Monday, October 4, 2010

Dragging Things Together

Things are finally start to come together in Montreal.

I have a thesis topic. I need to start researching, but it looks like it will be an analysis of Weimar German directors who emigrated before the Second World War to Hollywood and how the depiction of women changed according to the change in audience. I need to discover a pithier description, but right now that is kind of all I have. But, that does mean that my lack of German is no longer an issue, and that I have some new ground to research.

I played in the B Team's game yesterday - they were scant for subs - and I don't know if it was because the pressure was off, or just because the overall level of skill allowed me to rise above, but it was the first game in a while where I was actually very happy with my performance. It has me excited to meet Ottawa again this Thursday.

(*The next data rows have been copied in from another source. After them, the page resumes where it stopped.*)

Simulation summary

According to r2SCAN+rVV10, C9H5ClN2OS in P-1, triclinic has a Vzz(O) of 14.6 ×10²¹ V/m², a ηQ(O) of 0.39, a magnitude of e²qQ/h at the O site of 9.05 MHz, a highest nuclear quadrupole resonance frequency of oxygen of 2.64 MHz, a Vzz(S) of -25.2 ×10²¹ V/m² and a ηQ(S) of 0.73.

First-principles data

## LiPrCo26Ni14Al4B12 (space group R3m), (0001) surface plane
RPBE results
γ_surf: 1.74 J/m2

## Bi2Cd3OF10 (space group Pm)
hybrid DFT (HSE06) results
theoretical min. direct gap: 3.98 eV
First-principles data

When Ca on In's site in bixbyite In2O3 in Ia-3 (charge +1, spin 1, on the In site with 6 O at a mean 2.18 Å, about Ci symmetry, nucleus: Ca with 6 O at 2.28 to 2.37 Å, part of the defect, 2.37 Å from the atom with the most spin) is calculated with DD-PBE0 on HSE06 geometries (remark: a lower, rearranged state exists; the isotropic part lacks core polarization), the isotropic ⁴³Ca hyperfine coupling a is 2.27 MHz and the axial ⁴³Ca hyperfine coupling b (A∥ = a + 2b) is -0.20 MHz.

DFT results

We ran rev-vdW-DF2//r2SCAN+rVV10 on the reaction C4H10O3P* + H2O → BuPO3H2 + OH* at a full inhibitor layer of butylphosphonic acid (bound by BuPO3H2 + OH* → PC4H10O3* + H2O; 5.4 per nm²) on amorphous Al₂O₃ film surface with an areal OH density of 7.2/nm² (A = 1.11 nm² per cell) (remark: r2SCAN+rVV10 missed its lab check on layers' densities and losses; one patch of a glass that a learned potential made; other bonds change too; the reference surface relaxed to a lower form; the slab has a lower form) and found that its energy of the separated products relative to the separated reactants is 1.26 eV.
We ran r2SCAN+rVV10//rev-vdW-DF2 on CHCN* → CH* + CN* on Mo(110) (remark: not checked against measurements) and found that its ΔE of reaction with adsorbates at infinite separation is -1.07 eV.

Computed values

* β-Sr2SiO4 in P21/c, Ag substituting for Sr (8-fold site), 1 in 8: r2SCAN+D3(BJ) total spin moment per cell 1 μ_B, maximum site-projected spin moment 0.438 μ_B
* strontium calcium mercury arsenide (SrCaHgAs2) in Cmc2_1, #36: PBEsol+D3 (remark: doubtful: it includes the strain energy of another functional's geometry) enthalpy of formation -1.05 eV/atom
* hafnium titanium nitride (Hf5TiN5) in C2/m, #12: PBEsol+DMFT largest long-lived d-shell local moment in the paramagnetic state 0.133 μ_B, max. d-shell μ_inst 1.440 μ_B, quasiparticle mass renormalisation 1.069
* rhombohedral lanthanum gallium oxide in R-3c, #167, Ge_Ga defect, 1 in 6: PET-OMat-S+D3(BJ) (machine-learned potential) energy of substitution 1.26 eV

1. CSi₃ (space group No. 160): DFT-r2SCAN E_form 0.28 eV per atom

With DFT (PBEsol), we obtain for the (11-20) surface of Li3InGa (R3m) (11.5 Å film) (remark: doubtful) a density of states within about 0.2 eV of the Fermi level of 0.302 states/eV per atom.
Calculations on ordered Ge$_{0.5}$Sn$_{0.5}$C (11$\bar{2}$0) (R3m) (slab thickness = 3.4 Å) with DFT (PBE) yield a density of states within about 0.2 eV of the Fermi level of 0.402 states/eV per atom.
Calculations on GaSnTe$_{2}$ (110) (P4/mmm) (slab thickness = 9.1 Å) with DFT (r2SCAN) yield a density of states within about 0.2 eV of the Fermi level of 0.361 states/eV per atom.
compound; space group; case; experiment; method; remark; result
Ge2BiSb3Te8; C222; -; -; PBEsol; -; energy of formation -0.01 eV/atom
ZrSeTe; -; sheet; -; PBE; -; work function 4.87 eV
LiLaSn2O6 (lithium lanthanum tin oxide); Pmm2; -; -; LAK; doubtful; hole mass (harmonic mean over directions) 1.937 m_e
PdPt3 intermetallic; Pm-3m; -; -; PBE; -; "lattice constant a 3.957 Å; density 18.53 g/cm³; mean distance to the nearest neighbour 2.798 Å; shortest distance from Pt to its first shell of neighbours 2.798 Å; longest distance from Pt to its first shell of neighbours 2.798 Å"
Tm2Mn3Rh9As7 (thulium manganese rhodium arsenide); P-6; -; -; PBE; -; volume 15.9 Å³/atom
AuInO2 (gold indium oxide); R-3m; -1% uniaxial strain along [11-20]; -; PET-MAD-S 1.6 (machine-learned potential); -; volume 14.7 Å³/atom
SnSi6C7; R3m; +2% biaxial strain in the (0001) plane, other dimensions held; -; PET-OMat-S (machine-learned potential); -; "energy relative to the unstrained cell 13.12 meV/atom; mean in-plane stress, positive in tension 8.941 GPa"
ZnS3 (zinc sulfide); Pmm2; on the lattice of MgS3; -; PBE; doubtful; "density of states within about 0.2 eV of the Fermi level 0.196 states/eV per atom; mean Fermi velocity 11.37 10⁵ m/s"
YGa3N4 (yttrium gallium nitride); Cmmm; -; -; PBE; -; "density 6.623 g/cm³; mean distance to the nearest neighbour 2.146 Å; lattice constant a 6.334 Å; lattice constant b 8.712 Å; lattice constant c 3.218 Å; mean distance from the Ga site to its 6 nearest neighbours 2.203 Å"
ordered Sc0.25Ga0.25Al0.5N; Pm; -; -; MACE-MPA-0 (machine-learned potential); without LO-TO splitting; top optical phonon 702 cm-1
PtZrTiS6 (platinum zirconium titanium sulfide); -; 2D sheet, +3% biaxial strain in its plane; -; PBE+SOC; -; electron affinity 5.36 eV
ordered PbZr0.5Ti0.5O3; Amm2; -; -; HSE06; -; calculated band gap 3.66 eV
TiAl; P-6m2; +2% biaxial strain in the (0001) plane; -; PBE; -; lowest optical phonon at the zone centre (negative if imaginary) 181.8 cm⁻¹
GeSb2Te4; R3m; -; -; rev-vdW-DF2; doubtful: the gap is so narrow that the bands may be inverted; mean electron mass 0.12 m_e
ordered Sn0.75Si0.25; P3m1; -; -; LDA; -; density of states within about 0.2 eV of the Fermi level 0.106 states/eV per atom
SrPbTi2O6 (strontium lead titanium oxide); I-42m; +0.5% biaxial strain in the (001) plane; -; PBE; doubtful; hole mass (harmonic mean over directions) 1.093 m_e
ordered Ga0.75Al0.25Sb0.25As0.75; Cm; -; -; PBE+D3(BJ); doubtful: it includes the strain energy of another functional's geometry; energy of formation -0.25 eV/atom
ZrTaTi2Si4 (zirconium tantalum titanium silicide); Pmmm; -; -; PBEsol; -; density of states within about 0.2 eV of the Fermi level 0.537 states/eV per atom
GeSnSe4; -; sheet, +0.8% biaxial strain in its plane; -; LDA; -; "energy relative to the unstrained cell 1.292 meV/atom; mean in-plane stress, positive in tension 0.738 N/m"
rhombohedral bismuth ferrite; R3c; -; -; r²SCAN; doubtful; hole mass (harmonic mean over directions) 1.357 m_e
CuCo2Ge2 (copper cobalt germanide); Pmma; -1.6% biaxial strain in the (100) plane; -; PBE; -; "longest distance from Ge to its first shell of neighbours 2.628 Å; strain normal to the (100) plane 1.237 %"
SiCO4; P21; -; -; PBE+D3; -; volume 10.0 Å³/atom
B2 TiRu; Pm-3m; -; volume 14.42 Å³/atom (diffraction); r²SCAN; -; volume 14.5 Å³/atom
Hf2ZrTaO8; Amm2; -; -; PBEsol; doubtful; density of states within about 0.4 eV of the Fermi level 0.325 states/eV per atom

Computed values

Crystal, Method, Remark, Result
COH* → CO* + H* on Ru(0001), r2SCAN+rVV10//rev-vdW-DF2, not checked against measurements, reaction energy (each species adsorbed separately) -0.82 eV
Rh_3 cluster on uncovered β-Mo2N(001), PBEsol, "the same calculation in r2SCAN+rVV10 missed its lab check; reactions weren't searched for, so a lower one may exist", "energy of a form that breaks surface bonds, relative to the lowest intact form -0.75 eV"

Simulation summary

When t-ZrO2 (at 6 GPa) is calculated with HSE06@PBE, the theoretical band gap is 6.09 eV. In the lab, ZrO2 (tetragonal, P42/nmc) at ambient pressure shows a band gap of 5.8 eV.

We ran HSE06@PBE on 4H-ZnS [P6_3mc, No. 186] (started as P63mc (form 1)) and found that its theoretical band gap is 3.18 eV. Experiment gives ZnS (P63mc) a band gap of 3.85 eV (4H).

When PbTiO3 [Amm2] (+2% biaxial strain in the (001) plane) is calculated with PBE0, the theoretical band gap is 4.23 eV.

We ran r²SCAN on hexagonal AgZn3 [P-6m2, No. 187] (+1.2% biaxial strain in the (0001) plane) and found that its theoretical band gap is 0.00 eV. Experimentally, unstrained Ag0.25Zn0.75 (alloy, P63/mmc) has a band gap of 0 eV (a metal, no gap).

We ran LDA+SOC on 1T-TiSe2 and found that its theoretical band gap is 0.00 eV. When it is measured, the band gap is 0.08 eV (1T, normal state (1x1x1), 300 K, ARPES).

We ran r²SCAN on rhombohedral SnGeSeTe [R3m, No. 160] (+2.25% shear strain between [0001] and [1-100]) and found that its theoretical band gap is 0.47 eV.

When tetragonal K2SnCl6 is calculated with rSCAN, the theoretical band gap is 3.18 eV.

When PbMgSe2 [P3m1] is calculated with HSE06@PBE, the theoretical band gap is 1.57 eV.

We ran HSE06@PBE on monoclinic BaCaZr2O6 [Pm, No. 6] and found that its theoretical band gap is 5.03 eV.

We ran GLLB-SC on orthorhombic Ag5PS4Cl2 [Amm2, No. 38] (+1.6% biaxial strain in the (010) plane, other dimensions held) and found that its theoretical band gap is 2.52 eV. Experimentally, unstrained Ag5PS4Cl2 (Amm2) has an optical gap of 2.71 eV (at room temperature, by diffuse reflectance).

When C11b Hf2Cu is calculated with LDA, the theoretical band gap is 0.00 eV.

When orthorhombic Pd3Nb2Se8 [Pbam, No. 55] (-3.6% biaxial strain in the (010) plane) is calculated with PBE0, the theoretical band gap is 1.38 eV.

When trigonal Al6P5N [P31m, No. 157] (-1.2% biaxial strain in the (0001) plane) is calculated with PBE, the theoretical band gap is 1.44 eV.

When a nanosheet of Bi5SbS9 (+1% biaxial strain in its plane) is calculated with HSE03, the theoretical band gap is 1.20 eV.

We ran revPBE+D3 on β-Ag2Te [P2_1/c, No. 14] (-4.5% biaxial strain in the (010) plane) and found that its theoretical band gap is 0.00 eV. When unstrained Ag2Te (P21/c) is measured, the band gap is 0.06 eV.

We ran LDA on cubic Bi2O3 [Fd-3m, No. 227] (-0.5% biaxial strain in the (111) plane) and found that its theoretical band gap is 2.16 eV. In experiments on Bi2O3 (phase not stated), the band gap is 2.8 eV (n-type electrode).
Simulation summary

Th4N2Sb2SO (C222), in the Th4N2Bi2SO lattice by PBEsol -> onset of the high-absorption region (α ≥ 10/μm) 0.866 eV, reflectance R at λ = 589 nm 41.59 %, n at 589 nm 4.118, extinction coefficient κ (λ = 589 nm) 1.416, n at 193 nm 1.502, extinction coefficient κ (λ = 193 nm) 1.733
Cu2CdSiSe2Te2 (C2), in the Cu2CdSiS2Te2 lattice by PBEsol -> onset of the high-absorption region (α ≥ 10/μm) 1.755 eV, reflectance R at λ = 589 nm 36.31 %, n at 589 nm 3.798, extinction coefficient κ (λ = 589 nm) 0.912, n at 193 nm 1.767, extinction coefficient κ (λ = 193 nm) 2.253
RhSnTe (P2_1/c) by HSE06 -> onset of the high-absorption region (α ≥ 10/μm) 1.120 eV, reflectance R at λ = 589 nm 48.68 %, n at 589 nm 4.701, extinction coefficient κ (λ = 589 nm) 2.035, n at 193 nm 1.320, extinction coefficient κ (λ = 193 nm) 2.378
calcium hydride fluoride (CaHF) (Pmmn) by HSE06 -> onset of the high-absorption region (α ≥ 10/μm) 5.597 eV, reflectance R at λ = 589 nm 5.818 %, n at 589 nm 1.636, extinction coefficient κ (λ = 589 nm) 0.000, n at 193 nm 1.896, extinction coefficient κ (λ = 193 nm) 0.447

Computed values

Compound	Space group	System	Functional	Result
titanium disilicide	Fddd	freestanding 0.62 nm (010) film, a < b < c, 9 atomic layers thick, both surfaces Si-terminated and cut 0.72 Å above the next Ti layer, ordered Cl adlayer of 4.9 atoms/nm² on the top surface	DFT-r2SCAN	adsorption height of Cl relative to the highest film atom 1.57 Å; closest contact distance from adsorbed chlorine to any titanium atom 2.35 Å; closest contact distance from adsorbed chlorine to any silicon atom 2.52 Å
iridium	Fm-3m	freestanding 0.77 nm (100) film, 4 atomic planes, ordered array of 6.7 Cl adatoms per nm² on the upper surface	DFT-r2SCAN	adsorption height of Cl relative to the highest film atom 1.92 Å; closest contact distance from adsorbed chlorine to any iridium atom 2.38 Å
molybdenum	Im-3m	freestanding 1.1 nm (100) film, 7 atomic planes, ordered array of 10.1 Cl adatoms per nm² on the upper surface	DFT-r2SCAN	adsorption height of Cl relative to the highest film atom 1.85 Å; closest contact distance from adsorbed chlorine to any molybdenum atom 2.43 Å
copper	Fm-3m	freestanding 0.62 nm (111) film, 3 atomic planes, ordered array of 9 Cl adatoms per nm² on the upper surface	DFT-r2SCAN	adsorption height of Cl relative to the highest film atom 2.02 Å; closest contact distance from adsorbed chlorine to any copper atom 2.35 Å; shortest distance from adsorbed Cl to Cl 2.53 Å
ruthenium monoaluminide	Pm-3m	freestanding 0.75 nm (100) film, 5 atomic layers thick, Al-terminated top and bottom, top side covered with 5.6 ordered Cl adatoms per nm²	DFT-r2SCAN	adsorption height of Cl relative to the highest film atom 2.15 Å; closest contact distance from adsorbed chlorine to any aluminum atom 2.15 Å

Crystal & Symmetry & System & Theory & Remark & Result \\
\hline
Cu3SbTe4 & I-42m & +3% (001) biaxial strain & r²SCAN & - & electronic DOS in a window of about ±0.2 eV centered on the Fermi energy 0.319 states/eV per atom; strain energy 9.187 meV/atom; ⟨σ∥⟩ (tension positive) 1.757 GPa \\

My apartment is clean, I have been reunited with my cell phone, I have been getting my ass to yoga and, though I have certainly sabotaged myself by making some delicious peanut butter oatmeal cookies, I have been eating quite healthy as of late.

Life isn't so bad kids.


Since I am feeling magnanimous, here is my recipe for peanut butter oatmeal cookies

I have a very reflective desk...
ingredients:

1 cup salted butter
1 cup brown sugar
3/4 cup white sugar
1 1/2 cup crunchy peanut butter
1 teaspoon vanilla extract
2 eggs
1 1/2 cup whole wheat flour
2 teaspoons baking soda
1/5 teaspoon salt
1 3/4 cup quick cooking oats
a bag of dark, bittersweet chocolate chips

directions:
1. Preheat your oven to 350 degrees, a la every baking recipe known to man
2. Cream together butter and sugar. Once done, add peanut butter and vanilla extract (you could, in theory, cream all of these ingredients together at the same time, but since I use crunchy peanut butter and do not own a hand mixer - I know, I know - I find it easiest to cream the butter and sugar first). Then add the eggs one at a time, mixing well (obviously...)
3. Add flour, baking soda and salt, and mix it up. Once mixed, add remaining ingredients.
4. Cook for about 10 minutes each batch on an ungreased baking sheet.
5. Eat inappropriate amounts of dough, making yourself too sick to actually eat the finished product.